DDC-I

Last updated
DDC-I, Inc.
Company type Privately held
Industry safety-critical embedded software
Founded1985;39 years ago (1985) in Kongens Lyngby, Denmark
Headquarters Phoenix, Arizona
Key people
Bob Morris, President/CEO
Dr. Ole Oest, founder (retired)
Products Real-time operating systems: Deos, HeartOS
Compiler systems: Ada
Website www.ddci.com

DDC-I, Inc. is a privately held company providing software development of real-time operating systems, software development tools, and software services for safety-critical embedded applications, headquartered in Phoenix, Arizona. It was first created in 1985 as the Danish firm DDC International A/S (also known as DDC-I A/S), a commercial outgrowth of Dansk Datamatik Center, a Danish software research and development organization of the 1980s. The American subsidiary was created in 1986. For many years, the firm specialized in language compilers for the programming language Ada.

Contents

In 2003, the Danish office was closed and all operations moved to the Phoenix location.

Origins

The origins of DDC International A/S lay in Dansk Datamatik Center, a Danish software research and development organization that was formed in 1979 to demonstrate the value of using modern techniques, especially those involving formal methods, in software design and development. Among its several projects was the creation of a compiler system for the programming language Ada. Ada was a difficult language to implement and early compiler projects for it often proved disappointments. [1] But the DDC compiler design was sound and it first passed the United States Department of Defense-sponsored Ada Compiler Validation Capability (ACVC) standardized suite of language and runtime tests on a VAX/VMS system in September 1984. [2] As such, it was the first European Ada compiler to meet this standard. [3] [4]

Success of the Ada project led to a separate company being formed in 1985, called DDC International A/S, with the purpose of commercializing the Ada compiler system product. [5] Like its originator, it was based in Lyngby, Denmark. Ole N. Oest was named the managing director of DDC International. [6] In 1986, DDC-I, Inc. was founded as the American subsidiary company. [7] Located in Phoenix, Arizona, it focused on sales, customer support, and engineering consulting activities in the United States. [8]

Ada compiler

DDC International A/S was housed in a converted textile mill in Lyngby, Denmark, here seen in 1990. Dansk Cardin and Textil Fabrik building in Lyngby.jpg
DDC International A/S was housed in a converted textile mill in Lyngby, Denmark, here seen in 1990.

DDC-I established a business in selling the Ada compiler system product, named DACS, directly to firms, both as software to develop projects in Ada with, and as source code to computer makers and others, who would rehost or retarget it to other processors and operating systems. [9] [10]

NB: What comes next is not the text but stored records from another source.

Relaxed structures: CaMg14Hf

One point defect at a time was put into CaMg14Hf: Mg vacancy (site 2 of 5); Mg vacancy (site 4 of 5); Mg vacancy (site 5 of 5). The perfect cell has 32 atoms. Its lattice was held, and the atoms relaxed.

CaMg14Hf (P4/mmm), relaxed in r2SCAN:
{"group": "P4/mmm", "cell": {"a": 6.536, "c": 8.73}, "sites": [["Ca", "1a", 0, 0, 0], ["Hf", "1c", 0.5, 0.5, 0], ["Mg", "1b", 0, 0, 0.5], ["Mg", "1d", 0.5, 0.5, 0.5], ["Mg", "2e", 0, 0.5, 0.5], ["Mg", "2f", 0, 0.5, 0], ["Mg", "8r", 0.2607, 0.2607, 0.2558]]}

CaMg14Hf (P4/mmm), relaxed in PBEsol:
{"group": "P4/mmm", "cell": {"a": 6.456, "c": 8.859}, "sites": [["Ca", "1a", 0, 0, 0], ["Hf", "1c", 0.5, 0.5, 0], ["Mg", "1b", 0, 0, 0.5], ["Mg", "1d", 0.5, 0.5, 0.5], ["Mg", "2e", 0, 0.5, 0.5], ["Mg", "2f", 0, 0.5, 0], ["Mg", "8r", 0.2601, 0.2601, 0.253]]}

A neutral Mg vacancy (site 2 of 5) in CaMg14Hf (P4/mmm), 32-atom cell, relaxed in r2SCAN:
{"group": "I4/mmm", "cell": {"a": 9.244, "c": 17.459}, "sites": [["Ca", "4d", 0, 0.5, 0.25], ["Hf", "4e", 0, 0, 0.2505], ["Mg", "2a", 0, 0, 0], ["Mg", "4c", 0, 0.5, 0], ["Mg", "8f", 0.25, 0.25, 0.25], ["Mg", "8h", 0.2441, 0.2441, 0], ["Mg", "16n", 0, 0.2334, 0.3822], ["Mg", "16n", 0, 0.2383, 0.123]]}

A neutral Mg vacancy (site 2 of 5) in CaMg14Hf (P4/mmm), 32-atom cell, relaxed in PBEsol:
{"group": "I4/mmm", "cell": {"a": 9.13, "c": 17.717}, "sites": [["Ca", "4d", 0, 0.5, 0.25], ["Hf", "4e", 0, 0, 0.2504], ["Mg", "2a", 0, 0, 0], ["Mg", "4c", 0, 0.5, 0], ["Mg", "8f", 0.25, 0.25, 0.25], ["Mg", "8h", 0.2464, 0.2464, 0], ["Mg", "16n", 0, 0.235, 0.3799], ["Mg", "16n", 0, 0.2394, 0.124]]}

A neutral Mg vacancy (site 4 of 5) in CaMg14Hf (P4/mmm), 32-atom cell, relaxed in r2SCAN:
{"group": "Fmmm", "cell": {"a": 13.072, "b": 13.072, "c": 17.459}, "sites": [["Ca", "8g", 0.2348, 0, 0], ["Hf", "8h", 0, 0.2469, 0.5], ["Mg", "4b", 0, 0, 0.5], ["Mg", "8c", 0, 0.25, 0.25], ["Mg", "8d", 0.25, 0, 0.25], ["Mg", "8e", 0.25, 0.25, 0], ["Mg", "8f", 0.25, 0.25, 0.25], ["Mg", "8i", 0, 0, 0.2491], ["Mg", "32p", 0.1187, 0.1335, 0.1294], ["Mg", "32p", 0.1208, 0.1278, 0.3729]]}

A neutral Mg vacancy (site 4 of 5) in CaMg14Hf (P4/mmm), 32-atom cell, relaxed in PBEsol:
{"group": "Fmmm", "cell": {"a": 12.912, "b": 12.912, "c": 17.717}, "sites": [["Ca", "8g", 0.2322, 0, 0], ["Hf", "8h", 0, 0.2479, 0.5], ["Mg", "4b", 0, 0, 0.5], ["Mg", "8c", 0, 0.25, 0.25], ["Mg", "8d", 0.25, 0, 0.25], ["Mg", "8e", 0.25, 0.25, 0], ["Mg", "8f", 0.25, 0.25, 0.25], ["Mg", "8i", 0, 0, 0.2504], ["Mg", "32p", 0.1187, 0.1327, 0.1284], ["Mg", "32p", 0.1215, 0.1278, 0.375]]}

A neutral Mg vacancy (site 5 of 5) in CaMg14Hf (P4/mmm), 32-atom cell, relaxed in r2SCAN:
31
Lattice="-6.5362 6.5362 0 -6.5362 -6.5362 0 6.5362 0 8.7297" pbc="T T T"
Ca -6.518 0.018 0.013
Mg -3.227 0.002 0.002
Mg -6.534 3.309 0.002
Ca -6.407 -6.407 0.227
Mg -8.248 -1.712 2.245
Mg -4.814 -1.741 2.19
Mg -1.716 -1.716 2.22
Mg -8.277 1.722 2.19
Mg -4.854 1.682 2.255
Mg -1.824 1.72 2.279
Mg -4.816 4.712 2.279
Mg -3.32 -6.487 4.294
Mg -6.487 -3.32 4.294
Mg -3.305 -3.305 4.336
Mg -6.551 -0.015 4.314
Mg -0.014 -0.014 4.326
Mg -0.023 -3.295 4.383
Mg -3.295 -0.023 4.383
Mg -3.259 3.277 4.45
Mg -1.698 -4.862 6.515
Mg -4.862 -1.698 6.515
Mg -1.711 -1.711 6.486
Mg 1.706 -1.666 6.48
Mg -4.861 1.675 6.513
Mg -1.666 1.706 6.48
Mg 1.712 1.712 6.497
Mg -1.64 4.896 6.526
Mg -0.019 -3.215 8.695
Mg -3.215 -0.019 8.695
Hf -3.262 3.274 8.657
Hf 3.262 3.262 8.726

A neutral Mg vacancy (site 5 of 5) in CaMg14Hf (P4/mmm), 32-atom cell, relaxed in PBEsol:
31
Lattice="-6.4561 6.4561 0 -6.4561 -6.4561 0 6.4561 0 8.8585" pbc="T T T"
Ca -6.434 0.022 0.035
Mg -3.184 0.002 0.007
Mg -6.454 3.272 0.007
Ca -6.322 -6.322 0.236
Mg -4.761 -1.795 2.194
Mg -1.696 -1.696 2.218
Mg -8.251 1.695 2.194
Mg -8.14 -1.684 2.255
Mg -4.794 1.662 2.261
Mg -1.781 1.709 2.289
Mg -4.747 4.675 2.289
Mg -3.269 -6.414 4.382
Mg -6.414 -3.269 4.382
Mg -3.257 -3.257 4.43
Mg -0.032 -3.257 4.427
Mg -6.477 -0.021 4.356
Mg -3.257 -0.032 4.427
Mg -0.009 -0.009 4.364
Mg -3.216 3.24 4.514
Mg -1.665 -4.8 6.642
Mg -4.8 -1.665 6.642
Mg -1.68 -1.68 6.607
Mg 1.672 -1.639 6.597
Mg -4.807 1.649 6.619
Mg -1.639 1.672 6.597
Mg 1.688 1.688 6.622
Mg -1.612 4.844 6.648
Mg -0.016 -3.175 8.823
Mg -3.175 -0.016 8.823
Hf -3.216 3.24 8.754
Hf 3.225 3.225 8.857
Relaxed structures: VRhAs

The outermost plane of As on both faces of a (100) film of VRhAs was replaced by P, Sb or Bi. The film has 24 atoms in its cell. They relaxed, at the in-plane lattice that an earlier step gave it.

A (100) film of VRhAs, about 12 Å thick, spin-polarized, relaxed in PBEsol (doubtful):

The first business sold both native compilers and cross compilers, with the latter more common since Ada was primarily used in the embedded systems realm. One of the first cross compilers that DDC-I developed was from VAX/VMS to the Intel 8086 and Intel 80286; the effort was already underway by early 1985. [9] It began as a joint venture with the Italian defense electronics company Selenia that would target both their MARA-860 and MARA-286 multi-microprocessor computers, based on the 8086 and 80286 architectures, and generic embedded and OS-hosting 8086 and 80286 systems. [11] This work was the start of what would become the largest-selling product line for the firm. DDC-I developed a reputation for quality Ada cross compilers and runtime systems for Intel 80x86 processors. [8]

The second business made use of what became termed the DDC OEM Compiler Kit, [10] who could be using the Ada front end for compilers to other hosts or targets or for other tools such as VLSI. In a September 1985 meeting in Lund, Sweden, several of the OEM Kit customers formed the DDC Ada Compiler Retargeter's Group. [12] It held at least three meetings over the course of 1985 and 1986. The early OEM customers included the University of Lund, Defence Materiel Administration, and Ericsson Radio Systems in Sweden; Softplan and Nokia Information Systems in Finland; Selenia and Olivetti in Italy; ICL Defence Systems and STL Ltd in the United Kingdom; Aitech Software Engineering in Israel; and Advanced Computer Techniques, Rockwell Collins, Control Data Corporation, and General Systems Group in the United States. [13]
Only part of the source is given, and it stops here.